■ REQUIRED ACTIONS ■
1. Using the chapter on conclusion and outlook, answer these short questions.
(a) Which two computational steps does the work focus on?
(b) How many parallel algorithms were developed for them?
(c) Which data structure performs best on a representative set of test cases?
2. Explain in one to three sentences why, according to the chapter on conclusion and outlook, the developed algorithms are tailored towards hierarchical grids.

Chapter 8 Conclusion and Outlook

This work presents major contributions to accelerate key computational steps of process TCAD simulations based on the level-set method. In particular, the focus is on the computational steps Velocity Extension and Re-Distancing for which three parallel algorithms, based on the FMM , were developed. Typically, process TCAD simulations require an adaptive spatial discretization to be computationally and practically feasible. The developed algorithms are, therefore, tailored towards hierarchical grids, are able to utilize parallel computational resources, and are thus able to reduce the turnaround time for a wide range of process TCAD simulations. In the following, the key contributions of this work are summarized:

For the computational step Velocity Extension an algorithm employing a relaxed computation order for the grid points reducing the computational complexity is derived, resulting in a reduction of the serial run-time (Chapter 5). Three different orders of computation based on different data structures are compared: The Queue data structure performs best on a representative set of test cases.

■ EXTRACTED RECORDS ■
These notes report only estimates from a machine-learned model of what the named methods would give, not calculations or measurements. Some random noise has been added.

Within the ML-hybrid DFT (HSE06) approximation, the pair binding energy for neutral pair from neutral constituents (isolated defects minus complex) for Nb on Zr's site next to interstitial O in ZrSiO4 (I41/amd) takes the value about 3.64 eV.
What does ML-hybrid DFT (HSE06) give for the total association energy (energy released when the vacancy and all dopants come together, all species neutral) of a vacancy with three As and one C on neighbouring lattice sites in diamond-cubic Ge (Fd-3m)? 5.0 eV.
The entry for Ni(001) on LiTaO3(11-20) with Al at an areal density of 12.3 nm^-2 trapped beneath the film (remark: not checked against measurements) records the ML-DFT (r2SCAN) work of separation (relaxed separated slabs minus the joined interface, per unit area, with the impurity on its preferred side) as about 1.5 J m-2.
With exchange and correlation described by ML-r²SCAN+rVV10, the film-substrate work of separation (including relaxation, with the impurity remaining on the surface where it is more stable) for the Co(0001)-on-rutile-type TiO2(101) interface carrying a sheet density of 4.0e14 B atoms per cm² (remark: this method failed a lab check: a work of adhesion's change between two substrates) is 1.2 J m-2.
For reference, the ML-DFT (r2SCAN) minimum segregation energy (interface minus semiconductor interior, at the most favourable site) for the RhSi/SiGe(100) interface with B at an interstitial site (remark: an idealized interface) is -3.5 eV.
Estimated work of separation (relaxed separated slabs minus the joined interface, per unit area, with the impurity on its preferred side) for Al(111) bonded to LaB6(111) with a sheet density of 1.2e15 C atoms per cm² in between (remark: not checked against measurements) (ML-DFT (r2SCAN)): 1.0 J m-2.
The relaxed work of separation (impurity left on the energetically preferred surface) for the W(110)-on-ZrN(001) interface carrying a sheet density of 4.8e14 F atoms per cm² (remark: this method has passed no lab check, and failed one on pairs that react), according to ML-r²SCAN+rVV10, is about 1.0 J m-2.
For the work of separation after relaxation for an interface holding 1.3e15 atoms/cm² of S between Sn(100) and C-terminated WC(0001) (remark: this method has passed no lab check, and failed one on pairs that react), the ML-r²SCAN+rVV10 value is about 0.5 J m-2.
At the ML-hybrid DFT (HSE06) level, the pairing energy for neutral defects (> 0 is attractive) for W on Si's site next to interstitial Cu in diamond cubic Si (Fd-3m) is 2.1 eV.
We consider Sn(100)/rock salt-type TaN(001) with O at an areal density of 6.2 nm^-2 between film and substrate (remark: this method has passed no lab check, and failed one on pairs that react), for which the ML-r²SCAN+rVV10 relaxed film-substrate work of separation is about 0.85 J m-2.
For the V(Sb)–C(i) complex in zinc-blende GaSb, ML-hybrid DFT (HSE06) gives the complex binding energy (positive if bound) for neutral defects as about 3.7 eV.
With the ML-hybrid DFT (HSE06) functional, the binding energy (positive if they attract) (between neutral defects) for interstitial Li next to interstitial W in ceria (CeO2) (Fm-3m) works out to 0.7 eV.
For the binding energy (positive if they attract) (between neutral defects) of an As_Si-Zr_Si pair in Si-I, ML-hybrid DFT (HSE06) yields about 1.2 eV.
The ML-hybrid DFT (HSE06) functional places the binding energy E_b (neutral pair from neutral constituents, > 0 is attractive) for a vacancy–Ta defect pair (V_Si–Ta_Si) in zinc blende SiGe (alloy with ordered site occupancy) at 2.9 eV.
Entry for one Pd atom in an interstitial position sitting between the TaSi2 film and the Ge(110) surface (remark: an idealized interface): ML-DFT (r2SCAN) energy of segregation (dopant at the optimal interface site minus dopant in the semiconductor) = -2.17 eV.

==

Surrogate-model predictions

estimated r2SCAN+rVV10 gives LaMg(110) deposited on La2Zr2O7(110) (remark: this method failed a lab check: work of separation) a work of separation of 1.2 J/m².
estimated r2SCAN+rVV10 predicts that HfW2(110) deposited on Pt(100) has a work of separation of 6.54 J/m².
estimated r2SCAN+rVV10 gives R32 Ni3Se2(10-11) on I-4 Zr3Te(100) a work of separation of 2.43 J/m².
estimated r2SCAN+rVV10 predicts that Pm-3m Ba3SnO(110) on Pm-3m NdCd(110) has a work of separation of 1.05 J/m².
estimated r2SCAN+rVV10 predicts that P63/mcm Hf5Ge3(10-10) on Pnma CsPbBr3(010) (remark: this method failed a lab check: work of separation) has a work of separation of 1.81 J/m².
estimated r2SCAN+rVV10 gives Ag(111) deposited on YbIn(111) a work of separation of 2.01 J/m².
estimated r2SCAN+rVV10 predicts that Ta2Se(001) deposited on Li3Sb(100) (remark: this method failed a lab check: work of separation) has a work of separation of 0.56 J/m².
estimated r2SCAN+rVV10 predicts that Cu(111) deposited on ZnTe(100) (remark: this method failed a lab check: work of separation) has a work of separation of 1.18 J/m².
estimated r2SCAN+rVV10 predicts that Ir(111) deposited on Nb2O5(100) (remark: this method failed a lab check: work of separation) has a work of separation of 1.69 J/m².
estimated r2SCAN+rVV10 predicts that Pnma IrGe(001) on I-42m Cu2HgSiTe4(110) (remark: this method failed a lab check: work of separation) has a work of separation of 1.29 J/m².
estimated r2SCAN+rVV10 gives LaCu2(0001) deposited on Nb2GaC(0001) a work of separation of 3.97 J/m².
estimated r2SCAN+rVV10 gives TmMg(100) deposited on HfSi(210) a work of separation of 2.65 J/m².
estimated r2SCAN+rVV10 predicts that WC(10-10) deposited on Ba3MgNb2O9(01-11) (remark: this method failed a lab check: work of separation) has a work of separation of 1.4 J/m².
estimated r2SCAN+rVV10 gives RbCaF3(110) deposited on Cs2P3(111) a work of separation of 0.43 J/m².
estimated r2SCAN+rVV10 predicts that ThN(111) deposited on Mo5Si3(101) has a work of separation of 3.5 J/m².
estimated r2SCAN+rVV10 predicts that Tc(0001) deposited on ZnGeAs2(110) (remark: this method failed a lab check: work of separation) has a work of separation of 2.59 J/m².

--

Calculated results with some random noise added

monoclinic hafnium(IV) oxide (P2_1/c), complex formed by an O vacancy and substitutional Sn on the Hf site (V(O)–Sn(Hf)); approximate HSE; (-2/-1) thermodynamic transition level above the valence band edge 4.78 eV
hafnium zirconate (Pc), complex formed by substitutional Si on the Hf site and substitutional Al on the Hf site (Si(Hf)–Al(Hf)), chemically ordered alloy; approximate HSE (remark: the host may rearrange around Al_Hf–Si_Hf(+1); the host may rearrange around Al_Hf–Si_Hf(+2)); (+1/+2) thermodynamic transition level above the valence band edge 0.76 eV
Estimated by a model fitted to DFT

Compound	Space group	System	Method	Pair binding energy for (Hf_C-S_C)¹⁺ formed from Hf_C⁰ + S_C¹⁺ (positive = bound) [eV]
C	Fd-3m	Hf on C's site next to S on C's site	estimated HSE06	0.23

■ ANSWERS ■
1.
(a) Velocity Extension and Re-Distancing.
(b) Three.
(c) The Queue data structure.

2. Process TCAD simulations typically require an adaptive spatial discretization to be computationally and practically feasible. The developed algorithms are therefore tailored towards hierarchical grids.